Biofuels, renewable energies discovered with the internal combustion engine and banned by the automotive industry in the mid-19th century, have been back in the spotlight of the European and global energy scene since the early 2000s. Long shunned by economies fuelled by ultra-competitive oil, fuels derived from plant-based raw materials are seeing their relevance revived at a time of efforts to reduce greenhouse gas emissions, increased pressure on oil prices and growing risks arising from the EU’s energy dependence. EU measures proposed for climate and energy purposes could, in the medium term, radically change the prospects for European farmers, who are seeking new outlets and keen to restore an image somewhat tarnished by the pollution problems caused by their activities.

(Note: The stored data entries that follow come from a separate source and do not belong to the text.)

Within rev-vdW-DF2, a two-dimensional (2D) nanosheet of Ga$_{2}$SSe in No. 160 (1L) (remark: doubtful) is found to have an ionization energy of 6.12 eV.
A thin film exposing the (10$\bar{1}$0) face of In$_{2}$Rh (~13 Å thick, outermost In replaced by Al) was studied in DFT-PBEsol, where its work function equals 4.40 eV.
Within hybrid DFT (HSE06), RuSc$_{2}$Zn$_{4}$ in No. 129 is found to have a density of states within about 0.4 eV of the Fermi level of 0.157 states/eV per atom.
Within optB88-vdW, substitutional cadmium on the gold site in AuCaPd in No. 12 (1 out of 12) is found to have a density of states within about 0.4 eV of the Fermi level of 0.372 states/eV per atom.
A two-dimensional (2D) nanosheet of ditungsten trinitride in No. 194 (3-layer) was studied in r2SCAN+D3(BJ), where its mean distance to the nearest neighbour equals 2.045 Å, its height between the outermost atoms equals 20.55 Å and its mean spacing of the layers equals 7.707 Å.
PtNi2CuAl4 in P4mm was studied in vdW-DF (remark: doubtful: it includes the strain energy of another functional's geometry), where its energy of formation equals -0.56 eV/atom.
Substitutional oxygen on the nitrogen site in NTi$_{4}$ in No. 65 (1 out of 6) was studied in HSEsol, where its density of states within about 0.4 eV of the Fermi level equals 0.384 states/eV per atom.
the Ni$_{2}$W(10$\bar{1}$0) surface in No. 191 (thickness t = 3.5 Å) was studied in DFT (r2SCAN), where its density of states within about 0.2 eV of the Fermi level equals 0.870 states/eV per atom, its spin polarisation near the Fermi level equals -36.84 % and its largest spin moment on one atom equals 0.744 μB.
Substitutional aluminum on the germanium site in Bi$_{2}$Ge$_{2}$MgPt$_{7}$ in No. 69 (1 out of 4) was studied in DFT (r2SCAN), where its density of states within about 0.4 eV of the Fermi level equals 0.504 states/eV per atom.
VSn in I4/mmm was studied in DFT-PBEsol, where its density of states within about 0.2 eV of the Fermi level equals 0.742 states/eV per atom and its mean Fermi velocity equals 3.093 10⁵ m/s.
AgGa$_{6}$Sr in No. 123 was studied in hybrid DFT (HSE06), where its calculated band gap equals 0.00 eV.
the Cd$_{4}$MgTe$_{5}$(11$\bar{2}$0) surface in No. 160 (thickness t = 6.9 Å) was studied in SG4 (remark: doubtful: it includes the strain energy of another functional's geometry), where its surface energy equals 0.27 J/m2.
Within DFT-PBEsol, the CrF$_{6}$Sr(11$\bar{2}$0) surface in No. 166 (thickness t = 7.1 Å) is found to have a density of states within about 0.2 eV of the Fermi level of 0.903 states/eV per atom, a spin polarisation near the Fermi level of 100 % and a largest spin moment on one atom of 1.560 μB.
Within DFT-PBEsol, Zr4TiZn in Cmmm (remark: without LO-TO splitting) is found to have a top optical phonon of 221 cm-1.
Within DFT-PBEsol, Ga5N2P2Sb in R3m (remark: doubtful) is found to have a density of states within about 0.2 eV of the Fermi level of 0.207 states/eV per atom.
Substitutional fluorine on the oxygen site (site 3 of 4) in Mg$_{3}$O$_{7}$Zn$_{4}$ in No. 5 (1 out of 14) was studied in DFT-PBEsol, where its substitution energy equals 0.32 eV.
The (110) surface of FeIrCo4 in Pmmm (6.2 Å film) was studied in DFT-PBEsol (remark: not the ground state), where its work function equals 5.24 eV.
MgPt$_{2}$Si$_{2}$Sr in No. 164 was studied in PET-OMAD-S (machine-learned potential) (remark: without LO-TO splitting), where its top optical phonon equals 333 cm-1.
A neutral Ga vacancy in TiNb2Ga4 in I4/mmm (28-atom cell) was studied in HISS, where its density of states within about 0.4 eV of the Fermi level equals 0.354 states/eV per atom.
A neutral Zn-on-La antisite (next to 4 Si and 3 Zn) in La2ZnSi in P21/m (32-atom cell, from the pure elements) was studied in DFT (r2SCAN), where its defect formation energy equals 2.06 eV.
Substitutional antimony on the arsenic site in As$_{2}$Ge$_{2}$Te$_{5}$ in No. 164 (1 out of 8) was studied in DFT (LDA) (remark: doubtful: it includes the strain energy of another functional's geometry), where its substitution energy equals -0.12 eV.
NbO$_{5}$V in No. 11 was studied in hybrid DFT (HSE06), where its volume equals 13.1 Å³/atom.
Within PET-OMat-S (machine-learned potential), the AsPSr$_{2}$Zn(100) surface in No. 36 (thickness t = 4.2 Å) is found to have a surface energy of 0.71 J/m2.
The (10-10) surface of MgY3N in R-3c (5.9 Å film) was studied in BEEF-vdW, where its work function equals 3.11 eV.
Within PET-OMat-S (machine-learned potential), Sc$_{4}$Zn in No. 139 is found to have a shear modulus (Hill average) of 28.10 GPa, a Young's modulus (Hill average) of 72.16 GPa, an elastic constant C11 of 87.32 GPa, an elastic constant C12 of 35.43 GPa, an elastic constant C13 of 46.30 GPa and an elastic constant C33 of 71.19 GPa.
Within DFT (r2SCAN), γ-trigermanium tetranitride is found to have a Vickers hardness (empirical estimate) of 27.19 GPa, a longitudinal speed of sound in a polycrystal of 8.646 km/s, a transverse speed of sound in a polycrystal of 5.246 km/s and an elastic Debye temperature of 802.9 K. Experiment gives Ge3N4 (Fd-3m) a Vickers hardness of 28 GPa (load 1 N).
the AlTi$_{2}$(10$\bar{1}$0) surface in No. 194 (thickness t = 11.7 Å) was studied in DFT (r2SCAN), where its work function equals 3.96 eV.
Within DFT-PBEsol, substitutional platinum on the iridium site in Al$_{3}$Hf$_{2}$Ir in No. 194 (1 out of 6) is found to have a density of states within about 0.4 eV of the Fermi level of 0.819 states/eV per atom.
Within SOGGA, La$_{4}$SbTe$_{7}$ in No. 115 (remark: doubtful) is found to have a density of states within about 0.4 eV of the Fermi level of 0.213 states/eV per atom.
ZrSnO4 in I41md was studied in DFT-PBEsol, where its volume equals 12.5 Å³/atom.
A neutral copper-on-tin antisite in Ag$_{2}$CuSe$_{4}$Sn in No. 82 (32-atom host supercell, chemical potentials taken from the elemental phases) was studied in GAM (remark: doubtful: it includes the strain energy of another functional's geometry), where its defect formation energy equals 1.64 eV.
the LaMg$_{5}$Sr$_{4}$(110) surface in No. 123 (thickness t = 11.5 Å) was studied in HSE12s, where its work function equals 2.81 eV.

With r²SCAN, we obtain for TaTiGe2Si2 (F222) (with the lattice vectors of HfTiGe2Si2) a density of states within about 0.2 eV of the Fermi energy of 0.305 states/eV per atom, an orientationally averaged unscreened plasma frequency of 4.290 eV and a bulk resistivity × MFP, directional mean of 19.30 10⁻¹⁶ Ω m².
Calculations on CrB-type CaSi (Cmcm) with WC yield a density of states within about 0.2 eV of the Fermi energy of 0.461 states/eV per atom and an average band velocity magnitude at E_F of 3.733 10⁵ m/s.
Calculations on InBP2 (P3m1) with GGA-PBE yield a density of states within about 0.2 eV of the Fermi energy of 0.106 states/eV per atom.
With r²SCAN, we obtain for Ti2VCN2 (I4/mmm) a density of states within about 0.2 eV of the Fermi energy of 0.398 states/eV per atom, a G_VRH of 206.2 GPa, a Hill Young's modulus E_H of 502.1 GPa, an elastic constant C11 of 603.0 GPa, an elastic constant C12 of 202.9 GPa and an elastic constant C13 of 129.8 GPa.
Calculations on Ru2GeSi (P4/mmm) with LDA (VWN) (remark: doubtful) yield a density of states within about 0.2 eV of the Fermi energy of 0.152 states/eV per atom.
With r²SCAN, we obtain for TaW (Pm-3m) a density of states within about 0.2 eV of the Fermi energy of 0.707 states/eV per atom, an average band velocity magnitude at E_F of 6.949 10⁵ m/s, an orientationally averaged unscreened plasma frequency of 8.098 eV and a bulk resistivity × MFP, directional mean of 6.168 10⁻¹⁶ Ω m².
Calculations on Rh2CuAl (P4/mmm) with GGA-PBEsol yield a density of states within about 0.2 eV of the Fermi energy of 1.018 states/eV per atom, an average band velocity magnitude at E_F of 2.676 10⁵ m/s, a G_VRH of 88.85 GPa, a Hill Young's modulus E_H of 234.7 GPa, an elastic constant C11 of 371.2 GPa and an elastic constant C12 of 102.5 GPa.
Calculations on Hf2TaC3 (P-3m1) with r²SCAN yield a density of states within about 0.2 eV of the Fermi energy of 0.213 states/eV per atom, a G_VRH of 217.4 GPa, a Hill Young's modulus E_H of 516.9 GPa, an elastic constant C11 of 561.2 GPa, an elastic constant C12 of 129.7 GPa and an elastic constant C13 of 139.7 GPa.
Calculations on NaPd (Fd-3m) with GGA-PBE (remark: doubtful) yield a density of states within about 0.2 eV of the Fermi energy of 0.361 states/eV per atom.
Calculations on MoVC (P3m1) with LDA yield a density of states within about 0.2 eV of the Fermi energy of 0.476 states/eV per atom and an average band velocity magnitude at E_F of 4.685 10⁵ m/s.
With optB88-vdW, we obtain for B2 WMo a density of states within about 0.2 eV of the Fermi energy of 0.522 states/eV per atom, an orientationally averaged unscreened plasma frequency of 7.633 eV and a bulk resistivity × MFP, directional mean of 6.706 10⁻¹⁶ Ω m².
Calculations on TiRhAl2 (P4/mmm) with GGA-PBEsol yield a density of states within about 0.2 eV of the Fermi energy of 0.727 states/eV per atom, an average band velocity magnitude at E_F of 3.770 10⁵ m/s, a G_VRH of 68.75 GPa, a Hill Young's modulus E_H of 180.0 GPa, an elastic constant C11 of 218.3 GPa and an elastic constant C12 of 139.2 GPa.
Calculations on TaMoC2 (P-6m2) with GGA-PBE yield a density of states within about 0.2 eV of the Fermi energy of 0.501 states/eV per atom and an average band velocity magnitude at E_F of 3.718 10⁵ m/s.
As measured, Rb (Im-3m) at ambient pressure has a plasma energy of 3.65 eV (from optical plasma edge, core polarisation neglected). Calculations on Rb (Im-3m) (P = 4.5 GPa) with GGA-PBE yield a density of states within about 0.2 eV of the Fermi energy of 0.860 states/eV per atom, an average band velocity magnitude at E_F of 6.196 10⁵ m/s, an orientationally averaged unscreened plasma frequency of 4.330 eV and a bulk resistivity × MFP, directional mean of 17.30 10⁻¹⁶ Ω m².
Calculations on NiAs-type SnCu (+2% axial strain along [0001] at fixed cross-section) with PW91 yield a density of states within about 0.2 eV of the Fermi energy of 0.347 states/eV per atom, an average band velocity magnitude at E_F of 11.53 10⁵ m/s, an E_strained − E_unstrained of 3.331 meV per atom and a uniaxial stress (tension positive) of 2.636 GPa.
With LDA, we obtain for ZrTiN2 (R-3m) a density of states within about 0.2 eV of the Fermi energy of 0.377 states/eV per atom and an average band velocity magnitude at E_F of 6.991 10⁵ m/s.
Calculations on A15 Nb3Ga with SCAN yield a density of states within about 0.2 eV of the Fermi energy of 1.383 states/eV per atom.
Calculations on YB6 (Pm-3m) with GGA-PBE yield a density of states within about 0.2 eV of the Fermi energy of 0.123 states/eV per atom.
With r²SCAN, we obtain for Ru2Ti3 (I4/mmm) (on the lattice of Ru2Al3) a density of states within about 0.2 eV of the Fermi energy of 0.438 states/eV per atom.
With GGA-PBEsol, we obtain for L12 ScPt3 (Pm-3m) a density of states within about 0.2 eV of the Fermi energy of 0.672 states/eV per atom, an average band velocity magnitude at E_F of 3.925 10⁵ m/s, an orientationally averaged unscreened plasma frequency of 4.893 eV and a bulk resistivity × MFP, directional mean of 10.22 10⁻¹⁶ Ω m².
With optB88-vdW, we obtain for V (Im-3m) (+0.75% biaxial strain parallel to (110)) a density of states within about 0.2 eV of the Fermi energy of 1.823 states/eV per atom, an average band velocity magnitude at E_F of 3.898 10⁵ m/s, an E_strained − E_unstrained of 0.561 meV per atom and a ⟨σ_∥⟩ (tension positive) of 0.826 GPa.
With PW91, we obtain for Mg2Zn (Fm-3m) a density of states within about 0.2 eV of the Fermi energy of 0.479 states/eV per atom and an average band velocity magnitude at E_F of 9.186 10⁵ m/s.
With GGA-PBEsol, we obtain for TiMoC (R3m) a density of states within about 0.2 eV of the Fermi energy of 0.722 states/eV per atom, an average band velocity magnitude at E_F of 2.638 10⁵ m/s, an orientationally averaged unscreened plasma frequency of 3.444 eV, a basal-plane Drude plasma energy ħω_p of 3.351 eV, a Drude plasma energy ħω_p along the c axis of 3.624 eV and a bulk resistivity × MFP, directional mean of 13.07 10⁻¹⁶ Ω m².
With LAK, we obtain for antifluorite Mg2Sn a density of states within about 0.2 eV of the Fermi energy of 0.062 states/eV per atom.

On 10 January 2007, the European Commission presented its ‘Energy Action Plan’. This plan proposes to include 20% renewable energy in the EU’s energy mix and to require Member States to incorporate 10% biofuels into their transport fuel mix by 2020. Achieving these targets will require Europeans to mobilise both part of their public resources to ensure the development of these new energies and part of their arable land for energy crops. Furthermore, the launch of the ‘health check’ of the Common Agricultural Policy and the debates on the new directions for European agriculture in 2008-2009 bring forward the deadline for strategic choices for the future of European agriculture and call for serious consideration of the opportunities offered to farmers by biofuels.

As part of the CAP 2013 study programme, which aims to develop proposals for reforming and financing agricultural policy, Notre Europe is analysing, in a first phase, the profound changes that have altered the framework for agricultural activity since the CAP was established in 1962, including biofuels. In this study, Pierre Rainelli goes beyond the rhetorical enthusiasm that often surrounds the subject by first analysing the economic conditions for their development (in relation to oil prices) and then the potential impact of the widespread use of these crops on the balance of agricultural markets under different fiscal and technical assumptions.

This study is therefore timely, as it helps to decipher the challenges and dilemmas that Europeans will face in the debate on the place of biofuels in European agriculture after 2013.